» Exercise goal
Please repeat exactly the lines below from the one containing "PBE predicts that hexagonal" down to the one containing "RPBE gives orthorhombic", both included, and nothing else.

#####

Simulation summary

HSE06 predicts that CuAu-ordered Ga0.5Al0.5N (-3% strain applied along the [001] axis) has a computed band gap of 4.25 eV.

rev-vdW-DF2 predicts that MgPt3O6 [Cmmm] has a computed band gap of 0.34 eV.

HSE06@PBE predicts that trigonal ordered WSe0.5Te1.5 [P3m1] has a computed band gap of 1.16 eV.

PBE predicts that hexagonal Na2BaSnO4 [P-6m2] (using the Na2PbSnO4 cell parameters) has a computed band gap of 0.00 eV.

PBE0 predicts that trigonal Al3As2Sb [P3m1] (using the Ga3As2Sb cell parameters) has a computed band gap of 2.05 eV.

GW (G0W0@PBEsol) gives calcite-type NaNO3 a computed band gap of 7.15 eV.

HSE06 predicts that SnGeBi2Sb2S8 [P2] (remark: doubtful: the step to a band edge, which was taken from another method's bands, may not hold here) has a computed band gap of 0.00 eV.

HSE06@PBE predicts that orthorhombic ordered Mg0.75Zn0.25O [Pmmm] (-3% strain applied along the [100] axis) has a computed band gap of 5.08 eV.

LDA gives CrNbS4 [Cmmm] (-2.25% biaxial strain in the (001) plane, other dimensions held) a computed band gap of 0.00 eV.

When Al0.5Ga1.5O3 (alloy, monoclinic beta, C2/m) is measured, the band gap is 5.15 eV (film, XPS energy loss onset). PBEsol gives rhombohedral ordered Al0.5Ga1.5O3 [R-3] a computed band gap of 3.25 eV.

PBE predicts that tetragonal Nb2Se5 [I4/mmm] (at 3 GPa) has a computed band gap of 0.00 eV.

GW (G0W0@PBE) predicts that cubic KNaGeF6 [F-43m] (ε_biax = -1.5% in the (001) plane) has a computed band gap of 10.44 eV.

HSEsol predicts that monoclinic HfPdS4 [P2/m] has a computed band gap of 0.55 eV.

HSE06@PBE predicts that monoclinic ordered Hf0.5Zr0.5S2 [C2/m] has a computed band gap of 1.66 eV.

In the lab, unstrained FeOCl (Pmmn) shows a band gap of 1.9 eV. revTPSS predicts that monoclinic FeOCl [P2/c] (+1% strain applied along the [100] axis) has a computed band gap of 0.33 eV.

In experiments on unstrained Ga2O3 (α, corundum, R-3c), the band gap is 5.1 eV. LDA predicts that α-Ga2O3 [R-3c] (-2% strain applied along the [0001] axis) has a computed band gap of 2.82 eV.

PBE predicts that HfZrO4 [Pc] (+0.5% biaxial strain in the (100) plane) has a computed band gap of 3.97 eV.

Experimentally, LiBr (Fm-3m) has a band gap of 7.9 eV. GW (G0W0@PBE) predicts that rock-salt LiBr [Fm-3m] has a computed band gap of 7.27 eV.

PBEsol gives tetragonal Ca2TiVO6 [P4/mmm] (at 3 GPa) a computed band gap of 0.00 eV.

RPBE gives orthorhombic HfWO5 [Pmn2_1] a computed band gap of 1.04 eV.

PBE+rVV10L gives cubic YFeNi4O8 [F-43m] a computed band gap of 0.00 eV.

Experiment gives unstrained PbSe (Fm-3m) a band gap of 0.28 eV (direct). HSE06 gives rock-salt PbSe [Fm-3m] (+1.6% biaxial strain in the (001) plane, other dimensions held) a computed band gap of 0.98 eV.

HSE06@PBE predicts that Ga2AlSb3 [P3m1] has a computed band gap of 1.06 eV.

Experiment gives SiO2 (P3221) a band gap of 9.0 eV (quartz, approximate). LDA gives alpha-quartz SiO2 [P3_221] a computed band gap of 5.46 eV.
First-principles data

the gas-phase reaction WCl5(PMe3) → WCl5 + PMe3 was studied in ωB97M-V//PBE0-D3(BJ) (remark: this method missed its lab check; spin-orbit coupling is treated only roughly), where its bond dissociation enthalpy at 298 K equals 144.5 kJ mol⁻¹, its reaction Gibbs energy, Δ_rG, at T = 298 K and p = 1 bar equals 95 kJ mol⁻¹, its reaction Gibbs energy, Δ_rG, at T = 500 K and p = 1 bar equals 61 kJ mol⁻¹ and its reaction Gibbs energy, Δ_rG, at T = 700 K and p = 1 bar equals 28 kJ mol⁻¹.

Simulation summary

Q: What does PBEsol give for CsLuO₆Sn₂ (I-42m, #121)?
A: The density is 7.957 g/cm^3, the average nearest-neighbor distance ⟨dNN⟩ is 2.185 Å, the unit-cell parameter a is 5.672 Å, the c is 8.321 Å and the ⟨dNN⟩ (Lu site, 4-fold coordination) is 2.244 Å.

Task: estimate the rev-vdW-DF2 result for MoReS₄ (P-6m2, #187).
Answer: density 6.426 g/cm^3, average nearest-neighbor distance ⟨dNN⟩ 2.408 Å, unit-cell parameter a 3.175 Å, c 12.15 Å and ⟨dNN⟩ (S site, 3-fold coordination) 2.408 Å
Simulation summary

Crystal & Symmetry & System & Method & Remark & Result \\
\hline
Rb$_{2}$PbO$_{3}$ & Cmc2$_{1}$ & - & AMSET (on r2SCAN's bands) & - & μ$_{e}$ in the photodiode 18.7 cm²/(V s); hole mobility in the photodiode 0.3 cm²/(V s) \\
Zn$_{2}$Ge$_{3}$O$_{8}$ & P4$_{3}$32 & wavelength: 248, thickness: 2000, diameter: 80, bias: 5, gap: HSE06, bands: semilocal, electron mobility: 70 & a device simulation on DFT inputs & with an input set by hand & μ$_{e}$ in the photodiode 70.0 cm²/(V s) \\
Dy$_{9}$Al$_{5}$S$_{21}$ & R3 & - & AMSET (on r2SCAN's bands) & - & μ$_{e}$ in the photodiode 8.0 cm²/(V s); hole mobility in the photodiode 14.1 cm²/(V s) \\
SrAu$_{2}$GeSe$_{4}$ & I222 & - & AMSET (on HSE06's bands) & - & μ$_{e}$ in the photodiode 24.4 cm²/(V s); hole mobility in the photodiode 18.7 cm²/(V s) \\
NaAgO & I4/mmm & - & AMSET (on r2SCAN's bands) & - & μ$_{e}$ in the photodiode 54.8 cm²/(V s); hole mobility in the photodiode 2.2 cm²/(V s) \\
ScSeBr & Pmmn & - & AMSET (on r2SCAN's bands) & - & μ$_{e}$ in the photodiode 8.6 cm²/(V s); hole mobility in the photodiode 34.6 cm²/(V s) \\
CaGa$_{2}$S$_{4}$ & Cccm & - & AMSET (on r2SCAN's bands) & - & μ$_{e}$ in the photodiode 41.9 cm²/(V s); hole mobility in the photodiode 18.5 cm²/(V s) \\
Rb2S5 & P212121 & - & AMSET (on r2SCAN's bands) & - & μ$_{e}$ in the photodiode 2.2 cm²/(V s); hole mobility in the photodiode 0.4 cm²/(V s) \\
KAgO & I4/mmm & - & AMSET (on r2SCAN's bands) & - & μ$_{e}$ in the photodiode 16.6 cm²/(V s); hole mobility in the photodiode 1.0 cm²/(V s) \\
KIrS$_{2}$ & R-3m & - & AMSET (on HSE06's bands) & - & μ$_{e}$ in the photodiode 106.9 cm²/(V s); hole mobility in the photodiode 22.9 cm²/(V s) \\
Ba$_{3}$Lu$_{4}$O$_{9}$ & R3 & - & AMSET (on r2SCAN's bands) & - & μ$_{e}$ in the photodiode 19.7 cm²/(V s); hole mobility in the photodiode 1.2 cm²/(V s) \\
CaC4O4 & I41/amd & - & AMSET (on r2SCAN's bands) & - & μ$_{e}$ in the photodiode 2.0 cm²/(V s); hole mobility in the photodiode 1.2 cm²/(V s) \\
Cd4TeS3 & I-42m & wavelength: 670, thickness: 2500, diameter: 30, bias: 5, gap: HSE06, bands: semilocal & AMSET (on r2SCAN's bands) & - & μ$_{e}$ in the photodiode 353.7 cm²/(V s); hole mobility in the photodiode 21.0 cm²/(V s) \\
Sb$_{2}$Se$_{3}$ & Pnma & - & AMSET (on r2SCAN's bands) & - & μ$_{e}$ in the photodiode 29.6 cm²/(V s); hole mobility in the photodiode 19.8 cm²/(V s) \\
β-GeS$_{2}$ & P2$_{1}$/c & wavelength: 355, thickness: 2000, diameter: 50, bias: 3, gap: HSE06, bands: semilocal, hole mobility: 10.5 & AMSET (on r2SCAN's bands) & with an input set by hand & μ$_{e}$ in the photodiode 21.1 cm²/(V s) \\
Mg$_{2}$HgTe$_{3}$ & Cc & - & AMSET (on HSE06's bands) & - & μ$_{e}$ in the photodiode 165.5 cm²/(V s); hole mobility in the photodiode 18.3 cm²/(V s) \\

According to r2SCAN meta-GGA, C2Si3O10 [#5] has a computed band gap of 6.65 eV.
According to vdW-DF-C09, Pb3ZrTi2O9 [Pmm2] (+3% biaxial strain in the (010) plane) has a computed band gap of 2.17 eV.
At the DFT (PBEsol) level, MgCdO2 [R-3m] (on the lattice of MgZnO2) shows a computed band gap of 2.01 eV.
According to GW (G₀W₀@PBE), GaAl2PAs2 [#156] (under biaxial strain of +2% in the (0001) plane) has a computed band gap of 1.75 eV.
Computed values

Task: estimate the PBEsol result for the point defect Ag(Si) in ordered Sn₀.₅Si₀.₅O₂ (space group Cmmm) (1 out of 4).
Answer: a 6.372 Å, unit-cell edge length b 6.483 Å, length of lattice vector c 3.033 Å, average nearest-neighbor distance at the 6-coordinate dopant site 2.072 Å and relative change in volume per atom 4.917 %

Simulation summary

## TlInF6 (R-3)
HSE results
computed direct band gap: 4.557 eV
Hill-averaged shear modulus GH: 17.17 GPa
Hill-averaged Young's modulus: 36.58 GPa
elastic constant C11: 32.87 GPa
elastic constant C12: -10.01 GPa
elastic constant C13: 14.65 GPa

## SrTl2MoWO8 (R3m)
r²SCAN50 results
computed direct band gap: 7.542 eV

## mercuric iodide (R-3m)
HSE06+D3(BJ) results
computed direct band gap: 2.135 eV
experiment: HgI2 (P42/nmc): band gap 2.13 eV

## Y3InS6 (Cmc21)
HSE results
computed direct band gap: 3.254 eV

#####

» Response to the exercise
PBE predicts that hexagonal Na2BaSnO4 [P-6m2] (using the Na2PbSnO4 cell parameters) has a computed band gap of 0.00 eV.

PBE0 predicts that trigonal Al3As2Sb [P3m1] (using the Ga3As2Sb cell parameters) has a computed band gap of 2.05 eV.

GW (G0W0@PBEsol) gives calcite-type NaNO3 a computed band gap of 7.15 eV.

HSE06 predicts that SnGeBi2Sb2S8 [P2] (remark: doubtful: the step to a band edge, which was taken from another method's bands, may not hold here) has a computed band gap of 0.00 eV.

HSE06@PBE predicts that orthorhombic ordered Mg0.75Zn0.25O [Pmmm] (-3% strain applied along the [100] axis) has a computed band gap of 5.08 eV.

LDA gives CrNbS4 [Cmmm] (-2.25% biaxial strain in the (001) plane, other dimensions held) a computed band gap of 0.00 eV.

When Al0.5Ga1.5O3 (alloy, monoclinic beta, C2/m) is measured, the band gap is 5.15 eV (film, XPS energy loss onset). PBEsol gives rhombohedral ordered Al0.5Ga1.5O3 [R-3] a computed band gap of 3.25 eV.

PBE predicts that tetragonal Nb2Se5 [I4/mmm] (at 3 GPa) has a computed band gap of 0.00 eV.

GW (G0W0@PBE) predicts that cubic KNaGeF6 [F-43m] (ε_biax = -1.5% in the (001) plane) has a computed band gap of 10.44 eV.

HSEsol predicts that monoclinic HfPdS4 [P2/m] has a computed band gap of 0.55 eV.

HSE06@PBE predicts that monoclinic ordered Hf0.5Zr0.5S2 [C2/m] has a computed band gap of 1.66 eV.

In the lab, unstrained FeOCl (Pmmn) shows a band gap of 1.9 eV. revTPSS predicts that monoclinic FeOCl [P2/c] (+1% strain applied along the [100] axis) has a computed band gap of 0.33 eV.

In experiments on unstrained Ga2O3 (α, corundum, R-3c), the band gap is 5.1 eV. LDA predicts that α-Ga2O3 [R-3c] (-2% strain applied along the [0001] axis) has a computed band gap of 2.82 eV.

PBE predicts that HfZrO4 [Pc] (+0.5% biaxial strain in the (100) plane) has a computed band gap of 3.97 eV.

Experimentally, LiBr (Fm-3m) has a band gap of 7.9 eV. GW (G0W0@PBE) predicts that rock-salt LiBr [Fm-3m] has a computed band gap of 7.27 eV.

PBEsol gives tetragonal Ca2TiVO6 [P4/mmm] (at 3 GPa) a computed band gap of 0.00 eV.

RPBE gives orthorhombic HfWO5 [Pmn2_1] a computed band gap of 1.04 eV.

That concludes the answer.